Merseyside has received its first pollinator-friendly bus shelter as the region attempts to strengthen its ecological ambitions.
The green-roofed shelter – already nicknamed ‘bush stop’ – has been installed at the Mersey Ferry Terminal in the Seacombe district of Wallasey on the Wirral Peninsula in northwestern England.
Organisers hope to stabilise local ecosystems by transforming the metal roofs of bus shelters into lavish greenery.
Several towns and cities across the United Kingdom – including Newcastle, Sunderland, Oxford and Derby – have been equipped with green bus shelters in recent months as part of an eco initiative by operator Clear Channel UK.
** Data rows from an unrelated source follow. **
DFT results

Task: estimate the DFT-r2SCAN result for a Ga atom (bonded to 5 O; 3.98 Å from the defect) at interstitial H (charge -1; as H on metal; nearest metals In at 1.8 Å, In at 2.9 Å, Zn at 3.3 Å, In at 3.4 Å and Zn at 3.5 Å) in reduced-density amorphous InGaZnO4 (ρ = 5.24 g cm⁻³) (remark: not checked against measurements; a learned potential made the glass; usually not the lowest form at this charge; without the cell's charged background, about 0.2 eV higher per unit of positive charge; with the core hole its sign may differ).
Answer: Ga 1s binding energy shift in the initial-state approximation, relative to the Ga mean in the pristine film -0.30 eV and initial-state Ga 1s core-level binding energy shift relative to the same atom in the defect-free structure -0.01 eV

Task: estimate the DFT-HSE06 result for a C_{i} center in 4H-carborundum (4H polytype, charge +1, spin 1/2, about C1 symmetry, nucleus: C with 4 Si at 1.84 to 1.89 Å, 2.79 Å from the atom with the most spin).
Answer: ¹³C isotropic hyperfine parameter a_iso 21.4 MHz, dipolar ¹³C hyperfine coupling constant T (A∥ = a_iso + 2T) 3.72 MHz, net unpaired spin inside the atomic Voronoi polyhedron 0.036 electrons, atomic s spin population ρs (PAW sphere) 0.003 electrons and p contribution to the site's PAW-sphere spin magnetisation 0.018 electrons

Task: estimate the DFT-PBEsol result for chemical (antisite) disorder in diplatinum silicide (I4/mmm) (long-range order parameter S = 0.75, with 1 fully ordered and 0 fully disordered) (remark: even the perfect host changes shape in PBEsol, so it may not keep this structure; the lattice partly rebuilt itself on relaxing; a cell changed shape, which a film might not allow).
Answer: shortest Si–Si distance 2.35 Å, closest Si···Pt contact 2.27 Å and shortest Pt–Pt distance 2.53 Å

Q: What does ωB97M-V/C-PCM//B3LYP-D4 give for the aqueous oxidation of the Si-Si bond of SiH3-SiH3 (a cluster model of silicon) by H2O2 with HCl (3 extra explicit H2O, preassociated etchant at 1 mol/L, concerted oxidation) (remark: this method missed its lab check)?
A: The Gibbs energy change ΔG for forming the prereaction complex from the separated reactants at 25 °C is 38.9 kJ/mol, the Gibbs energy of the transition state relative to the separated reactants (2 Si-O bonds form, Si-Si breaks, O-O breaks and H transfer, 25 °C) is 140.9 kJ/mol and the G_rel of the product complex (25 °C, reference: infinitely separated reactants) is -484.5 kJ/mol.

Task: estimate the PBEsol + Boltzmann transport with a constant mean free path result for Ti2Be17 (R-3m) (structure optimized with r2SCAN) (remark: the same calculation in r2SCAN missed its lab check).
Answer: ordinary RH at 295 K (H ∥ a, low-field limit, negative if electron-like) 3.23 ×10⁻¹⁰ m³/C, ordinary part of the weak-field Hall coefficient at 295 K for H//c (RH < 0 if electron-like) 1.47 ×10⁻¹⁰ m³/C and orientation-averaged normal Hall coefficient at 295 K (low field, negative for n-type conduction) 2.64 ×10⁻¹⁰ m³/C

Q: What does ωB97X-D3(BJ) give for gaseous SiH3(CH2SiMe3)⁺ (doublet, cation of: (trimethylsilylmethyl)silane)?
A: The highest Hirshfeld spin population of any monatomic H ligand on the central Si atom is 0.07 and the Hirshfeld spin population on the trimethylsilylmethyl ligand is 0.83.

Task: estimate the harmonic transition-state theory on rev-vdW-DF2 result for the surface reaction Sc(CH3CH(CH2)CH3)I2(ads) + H(ads) → ScI2(ads) + CH3CH(CH3)CH3(ads) on Al/Sc-terminated Al3Sc(111) (remark: this method missed its lab check on barriers; the saddle is only one stage's, and another may be higher; DFT didn't follow the whole path).
Answer: common logarithm of the rate constant of the forward reaction in s⁻¹ per site, at 200 °C and unit coverages 5.0, common logarithm of the rate constant of the forward reaction in s⁻¹ per site, at 300 °C and unit coverages 6.5, common logarithm of the rate constant of the forward reaction in s⁻¹ per site, at 400 °C and unit coverages 7.5 and log10 of the reverse rate coefficient in s⁻¹ per surface site at 300 °C, for unit coverages of the reacting species 7.3

Task: estimate the r2SCAN+rVV10 result for one N2 molecule in 7 at.% F-doped silica glass (SiOF) modeled as Si36F8O68 (at the bottleneck of one simulation cell, within a ring of 8 Si and 8 O, centered 2.42 Å from the nearest atom of the unperturbed glass, shortest contact N···O 2.73 Å) (remark: not checked against measurements; the glass is a bond-switching model).
Answer: percolation barrier for permeation through the glass, measured from the free gas 0.28 eV, Ea for diffusion (highest transition state on the easiest route through the glass vs. the most stable site) 0.56 eV and ZPE-corrected minus uncorrected permeation barrier 0.04 eV

Task: estimate the r2SCAN + harmonic transition-state theory result for H_{i} diffusion in iridium (Fm-3m) (excl. tunneling effects) (remark: this method missed its lab check on activation energies).
Answer: log₁₀ D (D in m²/s) at 100 °C -12.5, log₁₀ D (D in m²/s) at 400 °C -9.9, log₁₀ D (D in m²/s) at 800 °C -8.8, effective activation energy of diffusivity, −kB d(ln D)/d(1/T), at 400 °C 0.41 eV and log₁₀ of the diffusivity prefactor in m²/s at 400 °C -6.8

Task: estimate the DFT-HSE06 result for Zr on W's site in free-standing monolayer 2H-WTe2 (remark: such sites, shapes and spins missed their lab check).
Answer: distance from Zr to the nearest Te atom, charge state q = +1 2.84 Å, atomic charge of Zr by Bader partitioning, total charge +1 1.62 e, distance from Zr to the nearest Te atom, charge state q = 0 2.82 Å, atomic charge of Zr by Bader partitioning, total charge 0 1.61 e, N_↑ − N_↓ (q = -1) 1 μB and distance from Zr to the nearest Te atom, charge state q = -1 2.80 Å

Q: What does PBEsol (partly with r2SCAN force constants) + T-matrix and Boltzmann transport give for a Sn_{As} center in zinc-blende indium monoarsenide (defect charge -1, carrier-phonon scattering not included) (remark: the same calculation in r2SCAN missed its lab check on dopants that give free carriers; the defect's scattering is probably a little low; the host's gap nearly or wholly closes in this functional)?
A: The threshold defect concentration (10% decrease in lattice thermal conductivity κ_lat, 300 K) is 1.5e+19 cm^-3 and the threshold defect concentration (50% decrease in lattice thermal conductivity κ_lat, 300 K) is 4.1e+20 cm^-3.

Task: estimate the DFT-r2SCAN result for a Ga dangling bond (backed by three As) with added Cl near the interface of Al2O3 on In0.5Ga0.5As(110) (lower In0.5Ga0.5As (110) face against Al2O3, interface 2, 0.8 Å into In0.5Ga0.5As) (remark: one site in one model; shallow levels aren't counted; a lower structure may be missing; the passivant also bonds to other atoms; includes a wider rearrangement of the stack).
Answer: thermodynamically stable charge state for all Fermi levels in the In0.5Ga0.5As gap 0.00 e

Task: estimate the DFT-r2SCAN result for the Σ53 (950)[001] symmetric tilt grain boundary in bcc Mo.
Answer: radius of the largest interstitial hole, to the nearest nucleus 2.09 Å

Task: estimate the HSE06-D3//r2SCAN+rVV10 result for MoCl5 adsorbed on α-quartz SiO2(0001) with 9.7 × 10¹⁴ geminal silanols per cm² (molecular adsorption, coverage 0.70 nm⁻²) (remark: the same calculation in r2SCAN+rVV10 missed its lab check).
Answer: adsorption energy, negative when adsorption is favourable -0.87 eV

Task: estimate the HISS result for a triply Ge-backbonded Ge dangling-bond defect with additional F close to where SiO2 meets the (001) face of germanium (0.7 Å deep in Ge, measured from interface 1) (remark: one site in one model; the site was built around H, so may be tight; a lower structure may be missing; not checked against measurements).
Answer: dissociation energy for release of a free F atom, defect charge q = 0 in both initial and final states 4.64 eV, binding energy relative to an isolated F atom with the Fermi level at the Ge valence band maximum (positive = bound) 4.64 eV, F binding energy with respect to the isolated atom, Fermi energy at the centre of the Ge band gap (positive if binding is favourable) 4.40 eV and E_bind (isolated F atom reference, EF = E_CBM(Ge), > 0 if bound) 3.94 eV

Task: estimate the DFT-PBEsol result for the band of the bend of OH bonded to two Hf (the lower in wavenumber of 2 such; one mode per cell) at the reacting site before the step O-H* + SiMe2(NMe2)2 → O-SiMe2(NMe2)* + HNMe2 on hydroxylated (-111) surface of monoclinic HfO2 with 2.3 terminal OH/nm² and 2.3 bridging OH/nm² (cell covering 1.3 square nanometres) (remark: not checked against measurements; rough, from few k-points).
Answer: total in-plane IR intensity per cell (both components added) 150 km/mol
crystal, case, theory, remark, result
non-crystalline In–Ga–Zn oxide with [In]:[Ga]:[Zn] = 4:2:3, "Zn atom (with a share of the trapped electrons; neighbours O at 1.96, 2.02 and 2.04 Å; nearest metal In at 2.63 Å; 2.3 Å from the defect) at interstitial H (charge -1; as a hydroxyl; nearest metals Zn at 2.3 Å, Zn at 2.3 Å, Zn at 2.5 Å, In at 2.7 Å and In at 3.1 Å)", LAK on r²SCAN geometries, "such values missed their lab check; a learned potential made the glass; it may ionize in a larger cell; metals trap two of the electrons, and in HSE06 such forms are almost never as stable as charge +1", C_Q (e²qQ/h) of ⁶⁷Zn 9.7 MHz; η (EFG) 0.44
CHCCHCHCO adsorbate on Mo(110), -, RPBE//rev-vdW-DF2, the same calculation in rev-vdW-DF2 missed its lab check, "formation energy (gas-phase references: CH4, H2O, H2) 5.08 eV"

The company – which is in charge of around 30,000 commercial shelters on behalf of the councils – said Leicester was currently in the lead with 30 bee bus stops installed since last year.
Clear Channel UK said it planned to follow the example of countries such as Sweden, Denmark and the Netherlands by setting up at least 1,000 eco-friendly bus shelters in Britain in the coming years.
The roof of the Mersey Ferry Terminal ‘buzz stop’ – the first of its kind in the Liverpool City Region – features native wildflowers such as wild marjoram, thyme and kidney vetch, according to local media.
Entomologists are optimistic that these plants would attract pollinators and ensure a diverse local ecosystem.
Steve Rotheram, the metro mayor of the Liverpool City Region, reportedly plans to install further green roof shelters all over the region.
The initiative is part of the Labour politician’s Community Environment Fund which aims at boosting various climate awareness and environmental projects in the region.
After having approved a volume of GBP 500,000 (EUR 578,000) in November 2021, local leaders agreed to inject another half million pounds earlier this year.
Rotheram said: “Climate change is the single greatest challenge our planet faces – and how we step up to the plate will be the defining moment in our generation’s legacy.”
The metro mayor said local decision-makers were “pushing forward with plans to stake our place as the UK’s renewable energy coast. We have the natural assets and underlying strengths in abundance to grasp that opportunity with both hands.”
He underlined that “individuals have a vital part to play too.”
Rotheram said: “Taken together, lots of small actions from ordinary people working together with a common purpose can make a massive difference. That’s what the Community Environment Fund is all about: empowering our people to take action to improve their local area.”
Referring to the possible extension of the green roof bus shelter initiative, the politician said his team was “working with partners to explore how we can install many more of these ‘living roofs’ at shelters across the city region in the months and years to come.”